Dan, I think your comment, “The Court’s constraining power to review government action needs to be treated separately from its related, remedial authority to affirmatively order it to act” touches the heart of the matter. At the November hearing, cousel for Khadr and the intervenors recognized this difference, but also forcefully made the argument that under the factual matrix of a particular case, it may be that (and here’s the punch line) inaction constitutes a form of action.
Justice O’Reilly at the trial level reviewed the various remedies available to him under s. 24(1). He chose the remedy most obvious to him – that is, the remedy that was most obvious in correcting the violation. The FCA upheld O’Reilly’s decision, noting that the remedy was minimally intrusive. The lens of human rights provides further justification for such a remedy. Not all Charter breaches will amount to a human right violation (i.e. in a case of freedom of association, one could hypothesize a Charter violation that does not constitute a human rights violation). But when the Charter violation is so heinous that it amounts to a human rights violation, the question to be asked should be “why is nothing being done?” rather than “what should we be doing?”. (Edmond Burk’s [slightly polemical] words say it best: “All that is required for evil to prevail is for good men to do nothing”).

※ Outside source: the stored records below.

Relaxed structures from a DFT study of the (110) twin boundary in B20 CoSi

They can include metastable forms and reference structures, such as a clean host or a free molecule. Learned potentials proposed many of the starting structures, and made any amorphous part.

One form of the boundary (62 Co and 62 Si atoms), relaxed in r2SCAN:
124
Lattice="8.7648 0 0 0 6.1976 0 0 0 24.7909" pbc="T T T"
Co 2.117 2.971 0.379
Co 6.505 2.969 0.404
Si 3.432 4.843 0.366
Si 7.826 4.847 0.399
Si 4.266 2.311 0.966
Si 8.641 2.323 0.971
Si 2.055 0.768 1.372
Si 6.458 0.783 1.387
Co 4.3 0.119 1.919
Si 1.248 4.464 1.947
Si 5.653 4.451 1.937
Co 8.695 0.128 1.97
Co 3.387 3.849 2.53
Co 7.792 3.876 2.6
Co 1.186 2.36 2.802
Co 5.582 2.335 2.861
Si 3.378 1.755 3.431
Co 2.19 6.056 3.514
Co 6.503 6.079 3.509
Si 7.876 1.724 3.566
Si 4.248 5.311 3.96
Si 8.638 5.455 4.103
Si 2.09 3.824 4.475
Si 6.516 3.914 4.487
Co 4.303 3.123 4.991
Co 8.752 3.159 5.042
Si 5.706 1.424 5.125
Si 3.288 0.643 5.816
Co 7.669 0.752 5.814
Co 5.384 5.475 5.776
Co 1.189 5.476 5.853
Si 0.868 1.424 6.503
Co 2.269 3.124 6.639
Co 6.587 3.159 6.587
Si 0.058 3.915 7.141
Si 4.482 3.824 7.154
Si 6.7 5.455 7.525
Si 2.324 5.311 7.67
Si 7.463 1.724 8.062
Co 0.071 6.079 8.121
Co 4.382 6.057 8.114
Si 3.193 1.756 8.199
Co 0.991 2.334 8.769
Co 5.388 2.361 8.825
Co 7.55 3.877 9.028
Co 3.182 3.849 9.101
Co 2.272 0.12 9.712
Co 6.644 0.127 9.657
Si 0.921 4.45 9.695
Si 5.325 4.464 9.678
Si 0.118 0.782 10.244
Si 4.515 0.77 10.254
Si 2.302 2.312 10.67
Si 6.704 2.324 10.651
Co 0.073 2.968 11.231
Co 4.453 2.974 11.244
Si 7.516 4.846 11.229
Si 3.137 4.845 11.263
Co 0.989 5.425 11.894
Co 5.385 5.427 11.882
Co 3.182 0.771 12.144
Co 7.573 0.774 12.128
Si 0.939 1.351 12.795
Si 5.333 1.355 12.762
Co 2.26 3.229 12.8
Co 6.648 3.226 12.774
Si 0.124 3.874 13.367
Si 4.499 3.887 13.361
Si 2.306 5.415 13.783
Si 6.709 5.429 13.767
Si 3.112 1.747 14.333
Si 7.517 1.734 14.342
Co 4.465 6.079 14.314
Co 0.07 6.07 14.366
Co 5.378 2.348 14.925
Co 0.973 2.322 14.996
Co 7.579 3.837 15.198
Co 3.183 3.863 15.257
Si 5.386 4.443 15.826
Co 2.262 0.119 15.905
Co 6.575 0.142 15.909
Si 0.889 4.474 15.962
Si 4.516 0.887 16.355
Si 0.127 0.743 16.498
Si 2.249 2.283 16.882
Si 6.674 2.374 16.871
Co 0.013 3.038 17.437
Co 4.462 3.075 17.387
Si 3.059 4.773 17.521
Co 3.381 0.722 18.171
Co 7.576 0.722 18.248
Co 1.095 5.445 18.209
Si 5.477 5.555 18.212
Si 7.897 4.773 18.899
Co 2.178 3.038 18.982
Co 6.496 3.073 19.034
Si 8.707 2.283 19.537
Si 4.283 2.373 19.549
Si 2.064 0.742 19.921
Si 6.441 0.886 20.066
Co 4.383 0.141 20.509
Co 8.694 0.119 20.516
Si 1.302 4.473 20.457
Si 5.571 4.441 20.595
Co 3.377 3.836 21.22
Co 7.774 3.863 21.164
Co 1.215 2.321 21.424
Co 5.583 2.348 21.496
Si 3.439 1.733 22.073
Si 7.843 1.747 22.091
Co 2.12 6.071 22.053
Co 6.493 6.077 22.107
Si 4.25 5.427 22.65
Si 8.647 5.416 22.64
Si 2.061 3.874 23.046
Si 6.463 3.886 23.066
Si 1.249 1.352 23.624
Co 4.312 3.224 23.639
Co 8.692 3.23 23.627
Si 5.628 1.353 23.659
Co 3.38 0.771 24.278
Co 7.776 0.773 24.29
Co 1.191 5.424 24.523
Co 5.583 5.427 24.54

One form of the boundary (94 Co and 94 Si atoms), relaxed in r2SCAN:
188
Lattice="8.7648 6.1976 0 -4.3824 6.1976 0 0 0 24.9117" pbc="T T T"
Co -3.193 6.971 0.237
Co 1.186 6.969 0.243
Co 5.578 6.963 0.231
Co -1.006 5.427 0.489
Co 3.39 5.424 0.495
Co 3.378 11.619 0.49
Co -0.074 2.971 1.136
Si -3.151 4.841 1.125
Si 1.242 4.85 1.141
Si 5.63 4.836 1.144
Co -0.089 9.167 1.148
Co 4.301 9.165 1.129
Si 2.067 2.318 1.726
Si 2.052 8.516 1.711
Si 6.441 8.509 1.711
Si -0.133 0.771 2.127
Si -0.138 6.976 2.128
Si 4.263 6.962 2.096
Si 3.432 4.448 2.702
Si -0.945 4.458 2.674
Co -2.289 6.32 2.676
Co 2.099 6.32 2.716
Co 6.514 6.319 2.71
Si 3.446 10.66 2.702
Co 1.187 3.879 3.317
Co 5.575 10.028 3.312
Co 1.212 10.071 3.329
Co 3.399 8.529 3.534
Co -1.002 2.363 3.552
Co -1.007 8.535 3.626
Si 1.183 1.767 4.195
Co 4.344 6.033 4.199
Co -0.092 6.071 4.264
Si 5.707 7.9 4.311
Si 1.206 7.961 4.252
Co 4.388 12.26 4.279
Si -2.305 5.316 4.735
Si 6.457 5.449 4.849
Si 1.957 5.369 4.851
Si 4.316 3.893 5.237
Si -0.12 3.815 5.255
Si 4.34 10.093 5.252
Si 3.39 7.505 5.481
Co 2.111 3.103 5.777
Co 6.525 9.345 5.811
Co 2.192 9.404 5.783
Si -0.822 7.615 5.933
Co 3.272 5.401 6.59
Co -1.154 5.481 6.56
Co 7.745 5.492 6.624
Si -3.281 6.894 6.595
Co 1.235 7.023 6.575
Co 5.337 7.01 6.613
Si 7.395 7.618 7.246
Co 0.053 3.123 7.412
Co 4.429 3.156 7.369
Co 4.407 9.383 7.41
Si 3.182 7.505 7.708
Si 2.287 3.804 7.938
Si -2.111 3.911 7.946
Si 2.256 10.094 7.93
Si 0.144 5.449 8.317
Si 4.58 5.371 8.347
Si 4.501 11.523 8.46
Co -2.192 6.079 8.895
Co 6.659 6.072 8.923
Si 0.869 7.911 8.874
Si 5.372 7.951 8.937
Si 1.001 1.776 8.987
Co 2.236 6.024 8.984
Co -1.182 2.34 9.558
Co 3.19 2.364 9.629
Co 3.176 8.535 9.656
Co 0.976 3.891 9.849
Co 5.384 3.854 9.854
Co 5.386 10.045 9.891
Co 0.094 0.127 10.51
Si -1.248 4.463 10.465
Si 3.142 4.455 10.495
Co 0.062 6.326 10.466
Co 4.476 6.321 10.477
Si 3.129 10.659 10.517
Si -2.059 6.973 11.054
Si 2.309 6.964 11.086
Si 6.713 6.98 11.061
Si 0.127 2.326 11.457
Si 0.128 8.518 11.468
Si 4.523 8.512 11.481
Co -2.093 2.971 12.039
Co 2.263 2.98 12.046
Si 5.331 4.844 12.046
Si 0.946 4.851 12.037
Co 2.265 9.165 12.058
Si 5.339 11.04 12.059
Co -1.196 5.433 12.687
Co 3.197 5.426 12.698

Unfortunately, given the government’s decision on Wednesday not to ask for Khadr’s repatriation (nor take any corrective measures for its Charter violation), we may have to wait for Khadr 3 in a few years before this issue in ultimately resolved.

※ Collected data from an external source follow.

Si 5.493 5.408 10.278
Si 2.793 8.099 10.256
Si 10.842 10.753 10.276
Si 1.481 1.373 11.638
Si 6.738 1.421 11.594
Si 4.148 4.046 11.635
Si 1.438 6.71 11.566
Si 6.837 6.765 11.641
Si 9.472 9.394 11.594
Si 4.111 9.485 11.633
Si 9.518 4.064 11.657
Si 2.784 5.396 12.948
Si 10.817 8.021 12.933
Si 8.063 10.749 12.868
Si 10.88 2.71 13.001
Si 8.185 5.423 13.027
Si 5.481 8.162 12.953
Si 2.799 0.077 13.086
Si 5.437 2.718 13.076
Si 9.422 1.321 14.192
Si 4.103 6.822 14.242
Si 1.42 9.335 14.302
Si 1.52 4.045 14.389
Si 6.821 4.097 14.384
Si 9.519 6.772 14.422
Si 6.774 9.517 14.369
Si 4.122 1.405 14.566
Si 8.227 2.704 15.638
Si 5.591 5.674 15.576
Si 10.685 10.623 15.551
Si 10.905 5.398 15.735
Si 2.851 8.14 15.705
Si 8.132 8.175 15.681
Si 2.988 2.968 15.948
Si 5.495 10.782 15.913
O 0.982 0.971 16.26
Si 9.868 3.712 16.95
Si 4.179 4.627 17.009
Si 1.769 6.552 17.024
Si 6.917 6.816 17.018
Si 7.159 1.276 17.136
Si 9.223 9.657 17.091
Si 4.244 9.275 17.207
Si 0.74 2.062 17.436
O 2.264 2.636 17.444
O 8.227 0.127 17.644
O 2.961 5.576 17.571
H 3.292 10.159 17.971
O 4.978 4.103 18.33
H 9.328 4.118 18.261
O 6.813 2.227 18.438
O 1.048 7.149 18.357
O 9.809 8.912 18.435
O 10.989 1.238 18.756
Si 5.829 8.054 18.788
Si 6.237 3.562 19.169
Si 10.488 7.637 19.178
O 7.329 4.737 19.429
O 9.46 6.402 19.38
O 5.94 9.651 19.391
O 4.61 7.323 19.684
O 7.103 7.482 19.812
Si 7.972 6.14 19.983
Si 10.714 1.297 20.338
O 5.694 3.108 20.62
O 11.031 8.118 20.634
O 9.138 1.218 20.741
O 4.548 0.718 20.892
O 0.575 2.694 20.857
Si 5.585 10.192 20.864
O 0.714 10.742 21.036
O 3.151 2.882 21.31
Si 4.579 7.451 21.29
Si 4.616 2.24 21.439
O 8.137 5.939 21.602
Si 10.816 9.365 21.621
O 6.892 10.778 21.612
O 1.543 4.937 21.725
O 4.958 8.969 21.733
Si 1.687 3.317 21.829
O 3.067 7.148 21.794
O 9.219 9.565 21.834
Si 8.447 0.261 21.856
O 5.556 6.402 22.056
Si 2.33 6.006 22.634
Si 6.945 5.881 22.68
O 5.104 2.296 22.995
O 0.762 9.079 23.062
O 6.812 4.344 23.166
O 8.633 0.912 23.33
O 1.359 2.753 23.311
O 3.448 5.143 23.438
O 1.367 6.637 23.767
Si 5.993 3.223 23.973
O 7.292 6.803 23.977
H 1.744 3.173 24.087
Si 0.579 7.969 24.213
O 9.756 7.59 24.403
Si 7.992 1.047 24.794
O 6.986 2.301 24.844
Si 3.791 4.942 24.987
O 5.06 3.968 25.066
Si 8.426 7.029 25.094
O 7.185 10.421 25.2
O 2.507 4.171 25.616
O 1.14 8.533 25.608
O 4.055 6.363 25.692
O 9.194 1.318 25.841
O 8.708 5.605 25.827
O 5.379 8.64 26.092
H 2.725 10.439 26.125
O 7.922 8.098 26.211
Si 6.845 9.304 26.315
O 0.694 2.584 26.565
Si 2.025 9.296 26.72
Si 4.446 7.498 26.77
Si 9.931 2.122 27.018
Si 1.968 3.477 26.966
Si 8.842 5.069 27.342
O 3.108 8.226 27.305
O 9.117 3.474 27.386
O 3.102 2.524 27.596
O 5.219 4.106 27.77
O 6.892 10.003 27.777
O 1.057 9.823 27.9
O 5.352 1.406 28.039
O 1.66 4.658 28.013
O 10.061 5.903 28.026
O 5.242 6.762 27.978
O 7.487 5.364 28.151
O 10.076 1.114 28.273
Si 4.519 2.754 28.331
Si 5.92 5.385 28.489
Si 6.091 0.2 28.834
Si 0.589 5.434 28.937
Si 10.814 10.564 28.954
O 1.348 6.664 29.638
O 9.745 9.509 29.555
O 5.008 10.016 29.619
H 7.546 7.198 29.726
O 7.117 0.887 29.856
O 4.344 3.019 29.921
O 10.75 4.384 30.008
H 2.238 2.405 30.079
O 5.701 5.248 30.09
O 0.915 0.322 30.249

A periodic cell (H6O70Si133, charge -2), relaxed in r2SCAN:
209
Lattice="10.7253 0 0 0 10.7253 0 0.5164 0.1638 30.357" pbc="T T T"
O 8.184 2.664 0.243
O 2.781 8.06 0.154
Si 4.372 4.011 0.59
Si 1.631 6.971 0.585
Si 3.901 9.179 0.592
Si 1.266 1.283 0.69
Si 7.144 1.507 0.774
Si 9.298 3.729 0.813
Si 7.335 7.249 0.766
Si 9.009 8.948 0.762
Si 2.787 5.294 1.825
Si 2.804 0.044 1.952
Si 8.202 5.433 1.988
Si 0.106 8.07 1.986
Si 5.495 8.081 1.955
Si 5.599 2.712 2.073
Si 8.189 10.669 2.131
Si 10.76 2.571 2.184
Si 1.474 4.017 3.335
Si 4.153 6.64 3.268
Si 4.166 1.358 3.355
Si 6.887 4.091 3.426
Si 9.575 6.685 3.409
Si 1.454 9.429 3.355
Si 6.738 9.409 3.443
Si 9.491 1.243 3.558
Si 2.815 2.692 4.732
Si 2.817 8.022 4.661
Si 8.159 8.037 4.737
Si 5.448 0.034 4.81
Si 8.171 2.694 4.809
Si 0.17 5.343 4.775
Si 5.475 5.382 4.757
Si 0.16 10.675 4.856
Si 4.149 4.029 6.132
Si 1.504 6.713 6.117
Si 6.827 6.713 6.141
Si 4.112 9.362 6.119
Si 1.488 1.352 6.153
Si 6.812 1.367 6.172
Si 9.543 4.011 6.16
Si 9.492 9.348 6.167
Si 0.141 2.67 7.543
Si 5.48 2.704 7.533
Si 2.823 5.375 7.517
Si 8.176 5.355 7.504
Si 0.133 8.017 7.51
Si 5.478 8.057 7.512
Si 2.8 10.712 7.516
Si 8.167 10.732 7.525
Si 4.137 1.347 8.877
Si 9.507 1.337 8.922
Si 1.487 4.021 8.895
Si 6.842 4.03 8.906
Si 4.157 6.713 8.915
Si 9.525 6.679 8.886
Si 1.45 9.377 8.894
Si 6.809 9.405 8.897
Si 8.163 8.028 10.222
Si 2.829 2.686 10.274
Si 8.166 2.688 10.304
Si 10.862 5.339 10.266
Si 5.511 5.371 10.284
Si 2.797 8.057 10.284
Si 10.85 10.711 10.287
Si 5.466 10.765 10.264
Si 1.491 1.337 11.639
Si 1.476 6.667 11.648
Si 4.129 9.439 11.647
Si 9.472 9.352 11.616
Si 6.769 1.379 11.675
Si 4.179 4.025 11.664
Si 9.534 4.024 11.675
Si 6.859 6.712 11.655
Si 10.896 2.668 13.013
Si 2.865 5.369 13.041
Si 10.782 7.963 12.968
Si 5.499 8.096 12.961
Si 8.082 10.674 12.953
Si 5.476 2.736 13.132
Si 8.196 5.372 13.058
Si 2.808 10.763 13.077
Si 9.446 1.29 14.229
Si 1.407 9.294 14.269
Si 1.546 3.992 14.401
Si 4.23 6.778 14.372
Si 6.785 9.376 14.425
Si 4.134 1.382 14.534
Si 6.857 4.111 14.503
Si 9.502 6.699 14.491
Si 10.722 10.585 15.561
Si 8.241 2.641 15.696
Si 2.78 8.067 15.673
Si 10.926 5.323 15.757
Si 5.706 5.696 15.848
Si 8.118 8.059 15.838
Si 5.483 10.73 15.849
Si 3.015 2.919 15.945
O 1.059 0.89 16.263
Si 9.941 3.609 16.966
Si 7.133 1.146 17.11
Si 4.186 4.554 17.073
Si 1.763 6.489 17.06
Si 3.916 9.501 17.093
Si 9.274 9.602 17.102
Si 0.802 1.979 17.444
O 2.321 2.571 17.445
Si 6.812 7.027 17.503
O 2.971 5.529 17.588
O 8.22 10.753 17.611
H 2.973 10.461 17.728
H 9.516 3.996 18.316
O 6.627 1.971 18.404
O 4.94 3.977 18.379
O 1.091 7.149 18.369
O 9.843 8.872 18.438
Si 5.249 8.419 18.64
O 10.988 1.187 18.737
Si 6.226 3.36 19.143
O 7.479 4.382 19.134
O 9.45 6.309 19.114
Si 10.477 7.557 19.175
Si 7.872 5.951 19.443
O 5.854 9.719 19.454
O 4.598 7.415 19.739
Si 10.734 1.245 20.347
O 5.776 3.021 20.623
O 10.929 7.995 20.648
O 9.156 1.226 20.738
O 0.665 2.622 20.825
O 7.557 6.35 20.928
O 0.682 10.625 20.942
O 4.477 0.768 21.001
Si 5.516 10.255 20.97
O 3.205 3.017 21.243
Si 4.533 7.467 21.4
Si 4.622 2.312 21.501
Si 10.744 9.288 21.605
O 6.876 10.837 21.588
O 1.487 4.952 21.705
O 9.149 9.546 21.741
Si 1.723 3.348 21.807
O 2.975 7.181 21.774
O 4.888 9.02 21.78
Si 8.44 0.268 21.856
O 5.484 6.434 22.097
Si 2.232 6.046 22.647
Si 7.103 6.119 22.657
O 6.89 4.457 22.899
O 5.112 2.446 23.027
O 0.709 9.084 23.022
O 8.702 6.332 23.144
O 8.656 0.87 23.328
O 1.458 2.725 23.272
O 3.357 5.187 23.436
O 1.244 6.662 23.752
Si 6.13 3.438 23.854
H 1.862 3.135 24.045
O 6.758 6.952 24.124
Si 0.546 8.038 24.259
O 7.084 2.443 24.716
Si 8.349 6.979 24.706
O 9.783 7.878 24.735
Si 7.973 1.103 24.776
Si 3.857 5.026 24.948
O 5.237 4.218 24.967
O 7.107 10.533 25.217
O 1.421 8.661 25.469
O 2.685 4.089 25.611
O 8.649 5.627 25.696
O 3.938 6.436 25.71
O 9.189 1.355 25.822
O 7.834 8.053 26.071
O 5.293 8.76 26.133
Si 6.849 9.271 26.232
H 2.841 10.554 26.34
O 0.738 2.586 26.501
Si 2.103 9.351 26.737
Si 4.43 7.554 26.762
Si 2.015 3.467 26.923
Si 9.953 2.183 26.956
Si 8.832 5.15 27.186
O 9.181 3.551 27.325
O 3.111 8.256 27.408
O 3.084 2.505 27.67
O 5.218 4.089 27.745
O 6.937 9.967 27.746
O 0.993 9.798 27.847
O 1.651 4.668 27.944
O 5.241 6.762 27.942
O 5.379 1.392 28.024
O 10.05 5.957 27.954
O 7.507 5.359 28.11
O 10.103 1.186 28.245
Si 4.54 2.734 28.31
Si 5.941 5.391 28.407
Si 6.127 0.159 28.767
Si 0.564 5.446 28.835
Si 10.809 10.605 28.884
O 1.338 6.642 29.614
O 9.731 9.585 29.557
O 5.031 10.003 29.597
H 7.585 7.176 29.69
O 7.118 0.843 29.854
O 4.407 2.987 29.921
O 10.738 4.403 29.947
O 5.725 5.254 30.037
H 2.296 2.445 30.107
O 0.955 0.337 30.183

A periodic cell (H6O70Si133, charge -2), relaxed in r2SCAN:
209
Lattice="10.7253 0 0 0 10.7253 0 0.5164 0.1638 30.357" pbc="T T T"
O 8.184 2.675 0.236
O 2.792 8.065 0.164
Si 4.352 4.002 0.588
Si 1.649 6.971 0.597
Si 3.89 9.196 0.623
Si 1.267 1.26 0.686
Si 7.15 1.506 0.757
Si 9.299 3.722 0.841
Si 7.332 7.242 0.771
Si 9.006 8.93 0.765
Si 2.79 5.292 1.829
Si 2.793 0.042 1.976
Si 5.586 2.689 2.049
Si 8.196 5.427 1.991
Si 0.106 8.06 1.979
Si 5.497 8.086 1.951
Si 8.194 10.667 2.111
Si 0.046 2.557 2.182
Si 1.477 4.013 3.328
Si 4.157 6.641 3.257
Si 4.168 1.352 3.357
Si 6.873 4.076 3.403
Si 9.578 6.678 3.401
Si 1.444 9.418 3.356
Si 6.745 9.413 3.43
Si 9.494 1.231 3.546
Si 2.821 8.017 4.65
Si 2.821 2.694 4.721
Si 5.477 5.376 4.734
Si 8.168 8.041 4.718
Si 5.457 0.031 4.801
Si 8.171 2.688 4.783
Si 0.174 5.339 4.763
Si 0.157 10.669 4.848
Si 1.492 1.35 6.128
Si 4.155 4.031 6.113
Si 9.543 4.006 6.133
Si 1.509 6.71 6.101
Si 6.833 6.709 6.102
Si 4.12 9.356 6.099
Si 6.822 1.368 6.155
Si 9.495 9.345 6.155
Si 0.147 2.67 7.511
Si 5.49 2.709 7.508
Si 2.833 5.376 7.496
Si 8.179 5.36 7.465
Si 0.143 8.019 7.49
Si 5.493 8.047 7.476
Si 2.807 10.713 7.483
Si 8.177 10.734 7.505
Si 4.145 1.345 8.837
Si 9.526 6.678 8.845
Si 9.522 1.341 8.895
Si 1.495 4.018 8.86
Si 6.851 4.044 8.872
Si 4.176 6.714 8.882
Si 1.464 9.383 8.865
Si 6.822 9.393 8.857
Si 2.838 2.682 10.235
Si 10.867 5.343 10.213
Si 8.184 8.033 10.19
Si 2.825 8.067 10.24
Si 5.471 10.748 10.205
Si 8.178 2.704 10.256
Si 5.523 5.377 10.26
Si 10.873 10.723 10.259
Si 1.517 1.341 11.62
Si 6.774 1.371 11.582
Si 4.183 4.015 11.622
Si 9.556 4.03 11.628
Si 1.489 6.676 11.568
Si 6.87 6.732 11.621
Si 4.142 9.45 11.617
Si 9.505 9.357 11.578
Si 10.86 7.995 12.918
Si 5.516 8.122 12.935
Si 8.1 10.705 12.867
Si 10.918 2.682 12.979
Si 2.841 5.368 12.963
Si 8.224 5.386 12.995
Si 5.463 2.667 13.051
Si 2.833 10.77 13.069
Si 9.474 1.283 14.168
Si 6.876 4.028 14.335
Si 4.172 6.79 14.266
Si 1.469 9.297 14.292
Si 1.556 4.009 14.378
Si 9.568 6.727 14.391
Si 6.797 9.473 14.358
Si 4.153 1.365 14.554
Si 10.739 10.599 15.535
Si 8.265 2.647 15.611
Si 5.639 5.559 15.564
Si 8.2 8.147 15.646
Si 10.952 5.371 15.725
Si 2.892 8.116 15.711
Si 3.006 2.92 15.942
Si 5.514 10.739 15.903
O 1.012 0.944 16.273
Si 9.902 3.674 16.912
Si 4.205 4.562 17.018
Si 1.808 6.531 17.032
Si 6.829 6.906 16.971
Si 7.179 1.231 17.114
Si 9.274 9.637 17.067
Si 4.183 9.334 17.245
Si 0.76 2.039 17.446
O 2.282 2.618 17.439
O 3.01 5.552 17.545
O 8.253 10.808 17.602
H 3.191 10.303 17.829
H 9.347 4.073 18.218
O 4.995 4.042 18.333
O 6.827 2.176 18.4
O 1.096 7.127 18.361
O 9.879 8.903 18.391
O 10.967 1.269 18.765
Si 5.73 8.147 18.809
Si 7.821 6.198 18.92
Si 10.499 7.601 19.149
Si 6.268 3.503 19.169
O 9.429 6.383 19.19
O 7.37 4.684 19.36
O 5.955 9.699 19.419
O 4.576 7.389 19.735
O 7.09 7.451 19.657
Si 10.755 1.292 20.372
O 5.783 3.062 20.623
O 10.968 8.042 20.63
O 9.188 1.254 20.807
O 4.539 0.738 20.862
O 0.688 2.649 20.893
Si 5.592 10.235 20.9
O 0.723 10.668 20.95
O 3.244 2.966 21.288
Si 4.578 7.49 21.355
Si 4.664 2.243 21.452
Si 10.797 9.327 21.594
O 6.909 10.837 21.607
O 1.573 4.96 21.705
O 3.065 7.192 21.847
O 4.967 9.019 21.766
O 9.206 9.562 21.79
Si 8.465 0.271 21.889
Si 1.777 3.348 21.857
O 5.637 6.483 22.046
Si 2.322 6.022 22.673
O 5.164 2.197 22.986
O 0.759 9.103 23.026
O 1.508 2.798 23.344
O 6.672 4.367 23.257
O 8.658 0.846 23.387
Si 6.317 5.954 23.416
O 3.416 5.185 23.483
O 1.28 6.661 23.729
O 7.666 6.828 23.715
Si 5.925 3.155 24.052
H 1.921 3.257 24.101
Si 0.677 8.053 24.249
O 5.383 6.094 24.704
O 9.88 7.807 24.689
Si 7.975 1 24.837
O 7.008 2.275 24.865
Si 3.966 5.107 25.037
O 4.881 3.712 25.131
Si 8.506 7.078 25.066
O 7.119 10.389 25.201
O 2.528 4.178 25.522
O 1.476 8.661 25.5
O 8.756 5.637 25.786
O 9.165 1.258 25.908
O 3.545 6.301 26.142
O 5.244 8.61 26.073
O 7.78 8.033 26.164
Si 6.721 9.246 26.277
H 2.8 10.645 26.308
O 0.706 2.558 26.52
Si 1.994 3.496 26.841
Si 2.115 9.433 26.763
Si 4.322 7.506 26.869
Si 9.949 2.139 27.002
O 9.14 3.504 27.346
Si 8.861 5.099 27.297
O 3.146 8.432 27.52
O 3.107 2.546 27.558
O 5.245 4.149 27.756
O 0.943 9.855 27.806
O 6.807 9.945 27.753
O 5.378 1.44 28.015
O 1.636 4.611 27.969
O 10.064 5.928 28.026
O 5.267 6.829 28.03
O 7.509 5.397 28.119
O 10.081 1.199 28.326
Si 4.524 2.79 28.26
Si 5.943 5.431 28.46
Si 6.074 0.205 28.79
Si 0.609 5.416 28.879
Si 10.792 10.598 28.919
O 9.721 9.547 29.545
O 1.386 6.635 29.607
O 4.982 10.081 29.638
H 7.586 7.188 29.692
O 7.143 0.848 29.816
O 4.354 3.035 29.872
H 2.283 2.375 30.049
O 10.767 4.4 29.998
O 5.753 5.252 30.08
O 0.95 0.278 30.219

But what is the role of the Court here? Lee’s comment suggests that it is to hold the government accountable for complicity in human rights violations. Nafay’s suggests that it is to correct the violation. Obviously, accountability and rectification should ideally go hand-in-hand, but in a case like this, where the power to order the remedy being sought stems from a different source of authority than the Court’s power to review government action (crown prerogative as opposed to C.A. 1867 or C.A. 1982), it seems to me that the two roles need to be differentiated. In my view, the Court’s authority to hold the government accountable does not necessarily imply the authority to order the Canadian government to correct a human rights violation that is being perpetuated by a foreign state independently of Canada’s previous or current actions.